**Task goal**: Which of the lines below include "energy"? Each one should be copied out.

- - - - - - -

Calculated properties

Q: What does DD-RSH-CAM give for CIN (R3m, No. 160) (at 1 GPa)?
A: The calculated min. direct gap is 7.210 eV.

Q: What does HSE06 hybrid DFT give for BaTa₄C₆ (P4/mmm, No. 123) (remark: doubtful: it includes the strain energy of another functional's geometry)?
A: The formation energy per atom is 0.60 eV per atom.

Task: estimate the DFT-LDA result for TaNb5P6 (Amm2) (-3% biaxial strain in the (100) plane, other dimensions held).
Answer: density of electronic states g(E) within roughly 0.4 eV on either side of the Fermi level 0.304 states/eV per atom, ΔE vs. the undeformed cell 39.58 meV/atom and mean biaxial stress (tension positive) -14.70 GPa

Task: estimate the r2SCAN meta-GGA result for AuCu3-type PuAl₃ (remark: not the ground state; doubtful).
Answer: total magnetic moment per atom 1.36 μB per atom

Task: estimate the DFT (PBEsol) result for V₄CrCo₃ (P4/mmm, No. 123) (+2% biaxial strain in the (001) plane).
Answer: total magnetic moment per atom 0.57 μB per atom

Q: What does HSE06 hybrid DFT give for Sc₄TiSe₃ (Cmmm, No. 65) (remark: not the ground state)?
A: The V/N is 21.2 Å^3/atom.

Task: estimate the DFT (PBEsol) result for Au₃NbS₃Se (R3m, No. 160).
Answer: V/N 25.3 Å^3/atom

Task: estimate the HSE06 hybrid DFT result for Ti₈MnWCo₂ (C2/m, No. 12) (+4.5% shear strain between [100] and [010]).
Answer: calculated E_gap 0.00 eV

Q: What does DFT (PBEsol) give for Sn₁₃C (I-4m2, No. 119) (at 2 GPa)?
A: The density of electronic states g(E) within roughly 0.4 eV on either side of the Fermi level is 0.208 states/eV per atom.

Task: estimate the SCAN result for In₂Al₂NAs₃ (P3m1, No. 156).
Answer: density of electronic states g(E) within roughly 0.2 eV on either side of the Fermi level 0.082 states/eV per atom

Q: What does r2SCAN meta-GGA give for La₂Sc₃Ga₂N₇ (I4mm, No. 107)?
A: The theoretical density is 5.788 g/cc, the mean NN distance is 2.142 Å, the a-axis lattice constant is 3.268 Å, the c is 34.92 Å and the mean radius of the first coordination shell around the lanthanum site is 2.478 Å.

Q: What does r2SCAN meta-GGA give for Mg₃Zn₃S₄Se₂ (P3m1, No. 156) (-2% uniaxial strain along [1-100])?
A: The electron effective mass m* is 0.21 m₀.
First-principles data

With GGA-PBEsol, we obtain for Al on the Co site (next to 9 Co and 3 Pd) in CoPd in P-6m2 (25% Al substitution) a lattice constant a of 2.701 Å, a lattice constant c of 16.58 Å, a mean distance from the doped site to its 12 nearest neighbours of 2.603 Å and a change in volume per atom of 2.756 %.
First-principles data

| Crystal | Symmetry | System | Method | Surface energy [J/m²] |
|---|---|---|---|---|
| strontium dihydride | Fm-3m | (110)-oriented surface | DFT-r2SCAN | 0.48 |
| cubic boron nitride | - | (110)-oriented surface | DFT-r2SCAN | 2.98 |
| tantalum ruthenium carbide TaRu3C | Pm-3m | (310)-oriented surface | DFT-PBEsol | 2.38 |
| AlNb12Ge2Sb | Fm-3 | (100)-oriented surface | DFT-PBEsol | 2.28 |
| CaPd2Si2 | I4/mmm | (112) surface | DFT-r2SCAN | 1.16 |
| La-Mg-Ag-Cd compound La3Mg2Ag3Cd | Amm2 | (001)-oriented surface | DFT-r2SCAN | 0.89 |
| Pr-Pd-Al compound PrPd2Al3 | P6/mmm | (10-10)-oriented surface | DFT-r2SCAN | 1.39 |
| Hg-Cd compound Hg2Cd | I4/mmm | (211)-oriented surface | DFT-r2SCAN | 0.39 |
| palladium(II) oxide chloride | I41/amd | (112)-oriented surface | r2SCAN+rVV10 | 0.73 |
| tungsten nickel phosphide WNiP2 | P63/mmc | (10-14)-oriented surface, spin-unpolarized | DFT-r2SCAN | 1.63 |
| niobium nickel boride NbNiB2 | Pnma | (210)-oriented surface, spin-unpolarized | DFT-r2SCAN | 2.78 |
| praseodymium nickel silicide PrNi2Si2 | I4/mmm | (103)-oriented surface, spin-unpolarized | DFT-r2SCAN | 1.39 |
| tantalum nickel boride TaNiB2 | Pnma | (210)-oriented surface, spin-unpolarized | DFT-r2SCAN | 2.83 |
| beryllium dihydride | I-42d | (100)-oriented surface | DFT-r2SCAN | 0.40 |
| beryllium telluride | P63mc | (10-10)-oriented surface | DFT-r2SCAN | 0.50 |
Simulation summary

PBEsol run on barium gold phosphide (Ba2AuP) (space group No. 225) (remark: without LO-TO splitting) finished: highest Γ-point phonon frequency = 145 cm^-1
SevenNet-l3i5 (machine-learned potential) run on AlB2-type zirconium diboride, -0.8% [1-100] uniaxial strain finished: atomic volume = 10.3 Å³ per atom; vs observed: unstrained ZrB2 (P6/mmm): volume 10.18 Å³/atom (diffraction)
PBEsol run on cadmium diarsenide (CdAs2) (space group No. 98), +0.8% [001] uniaxial strain finished: ΔE vs. the undeformed cell = 0.294 meV atom⁻¹, stress along the uniaxial loading direction (positive for tension) = 0.480 GPa
r2SCAN run on cesium indium telluride (CsInTe2) (space group No. 119) finished: unit-cell edge length a = 4.492 Å, c = 16.18 Å, D_calc = 5.117 g/cm^3, mean nearest-neighbor separation = 3.105 Å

Simulation summary

Q: What does r2SCAN+rVV10//rev-vdW-DF2 give for the reaction SiH2OH* → SiHOH* + H* on Si-terminated hexagonal MoSi2(10-11) (remark: the same calculation in rev-vdW-DF2 missed its lab check; the surface itself rearranges; no saddle was found on the path)?
A: The E_a along the proposed path (from the adsorbed reactant) is 0.25 eV.

Task: estimate the r2SCAN+rVV10//rev-vdW-DF2 result for the dissociation step *RhCl(PF3)2 → *RhCl(PF3) + *PF3 on Cl/Rh(111) with 2.5 Cl atoms per nm² already on the surface (1.57 nm² surface supercell) (remark: the same calculation in rev-vdW-DF2 missed its lab check on clean surfaces' barriers; it may split as it lands; no saddle, as the path falls straight to the products; the slab's lower magnetic state isn't used; the top lies below the separated reactants or products).
Answer: E_a along the proposed path (from the adsorbed reactant) -0.10 eV

Task: estimate the rev-vdW-DF2 result for Mo(cyclo-CCHCHCHCH)(CO)2(NO)* → Mo(CO)2(NO)* + cyclo-CCHCHCHCH* on Mo(111) (remark: this method missed its lab check; the barrier may be far too high, as the path may not begin at the reactant's lowest pose; no saddle was found on the path).
Answer: E_a along the proposed path (from the adsorbed reactant) 0.46 eV

Task: estimate the r2SCAN+rVV10//rev-vdW-DF2 result for Co(PF3)2* dissociation into Co(PF3)* and PF3* on the Co/Si-terminated CoSi(100) surface (remark: the same calculation in rev-vdW-DF2 missed its lab check; a bond is so stretched that an adsorbate may be little more than its pieces; the energy of spin polarization is rev-vdW-DF2's; no saddle, as the path falls straight to the products; the slab's lower magnetic state isn't used).
Answer: E_a along the proposed path (from the adsorbed reactant) 0.15 eV

Task: estimate the optB88-vdW//rev-vdW-DF2 result for the reaction H2* → 2 H* on Ru(0001) precovered with 5.9 C2H5 per nm² (1.02 nm² cell) (remark: the same calculation in rev-vdW-DF2 missed its lab check on clean surfaces' barriers; a stray imaginary mode, so a lower structure may lie near; an adsorbed state may be short-lived; getting through the layer probably has a higher barrier; no saddle, as the path falls straight to the products).
Answer: E_a along the proposed path (from the adsorbed reactant) 0.05 eV

Q: What does optB88-vdW//rev-vdW-DF2 give for the reaction AlH(N(CH3)2)2* → Al(N(CH3)2)2* + H* on Al-terminated Al3Ta(110) (remark: the same calculation in rev-vdW-DF2 missed its lab check; no saddle was found on the path; the top lies below the separated reactants or products)?
A: The E_a along the proposed path (from the adsorbed reactant) is 0.74 eV and the E_max(proposed path) − E(gas-phase reactant) is -2.27 eV.

Q: What does RPBE//rev-vdW-DF2 give for splitting of adsorbed cyclo[CH(SiI)CHCHCHCH] into adsorbed Cp and adsorbed SiI on the Si-terminated (110) facet of Mo3Si (remark: the barrier may be far too high, as the path may not begin at the reactant's lowest pose; no saddle was found on the path)?
A: The E_a along the proposed path (from the adsorbed reactant) is 0.76 eV.

Task: estimate the RPBE//rev-vdW-DF2 result for the reaction ScCp3* → ScCp2* + (Cp)* on Al/Sc-terminated Al3Sc(111) (remark: no saddle, as the path falls straight to the products).
Answer: E_a along the proposed path (from the adsorbed reactant) 0.31 eV and E_max(proposed path) − E(gas-phase reactant) 0.08 eV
DFT results

crystal	system	theory	remark	Al 2p3/2 binding energy shift relative to the substrate peak [eV]
fluorinated α-Al2O3(0001) (15.3 bridging F/nm²)	surface Al atom (bonded to 2 F and 3 O, and to Si of the adsorbate; 0.7 Å below the adsorbate-free surface's top heavy atom) beside reacted SiH2 (turned into FH2Si (with F from the slab, on Al)), coverage 0.73 per nm²	HSE06 ΔSCF on r²SCAN+rVV10 geometries	its lab check passed, but had no case like this; other products may be lower	-0.41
DFT results

## Pd8Si (I4/mmm)
SOGGA results
density of states within about 0.4 eV of the Fermi level: 0.971 states/eV per atom

## rhombohedral SrPd<sub>2</sub>Bi (R-3m, rhombohedral), P<sub>Bi</sub>, 1 out of 8
MS1 results
remark: doubtful: it includes the strain energy of another functional's geometry
substitution energy: 0.23 eV

## (311)-oriented L12 Fe<sub>3</sub>Ga surface, 4.3 Å thick film
HSE06 results
calculated band gap: 0.00 eV

## (100)-oriented monoclinic Au<sub>3</sub>Ag<sub>2</sub>In<sub>2</sub> surface (C2/m, monoclinic), 11.8 Å thick film
MS-PBEl results
density of states within about 0.2 eV of the Fermi level: 0.270 states/eV per atom

## (100)-oriented tetragonal Zr<sub>2</sub>AuAg surface (I4/mmm, tetragonal), 8.5 Å thick film
HSE06 results
remark: doubtful
density of states within about 0.2 eV of the Fermi level: 0.942 states/eV per atom

## In5PAs3Sb (Imm2)
HSE06 results
remark: doubtful: it includes the strain energy of another functional's geometry
formation energy: -0.31 eV per atom

## monoclinic In<sub>3</sub>Al<sub>4</sub>P<sub>6</sub>As (Cm, monoclinic), V<sub>In</sub><sup>×</sup> (site 3 of 3), 42-site supercell, all Δμ = 0 relative to the elemental phases
r²SCAN results
remark: doubtful
formation energy: 4.49 eV

## SrRuGa (P4/nmm), (101) surface, 7.5 Å film
r²SCAN results
remark: doubtful
density of states within about 0.2 eV of the Fermi level: 0.428 states/eV per atom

- - - - - - -

**Response to the task**:
Q: What does HSE06 hybrid DFT give for BaTa₄C₆ (P4/mmm, No. 123) (remark: doubtful: it includes the strain energy of another functional's geometry)?
A: The formation energy per atom is 0.60 eV per atom.
| Crystal | Symmetry | System | Method | Surface energy [J/m²] |
Task: estimate the r2SCAN+rVV10//rev-vdW-DF2 result for Co(PF3)2* dissociation into Co(PF3)* and PF3* on the Co/Si-terminated CoSi(100) surface (remark: the same calculation in rev-vdW-DF2 missed its lab check; a bond is so stretched that an adsorbate may be little more than its pieces; the energy of spin polarization is rev-vdW-DF2's; no saddle, as the path falls straight to the products; the slab's lower magnetic state isn't used).
crystal	system	theory	remark	Al 2p3/2 binding energy shift relative to the substrate peak [eV]
remark: doubtful: it includes the strain energy of another functional's geometry
substitution energy: 0.23 eV
remark: doubtful: it includes the strain energy of another functional's geometry
formation energy: -0.31 eV per atom
formation energy: 4.49 eV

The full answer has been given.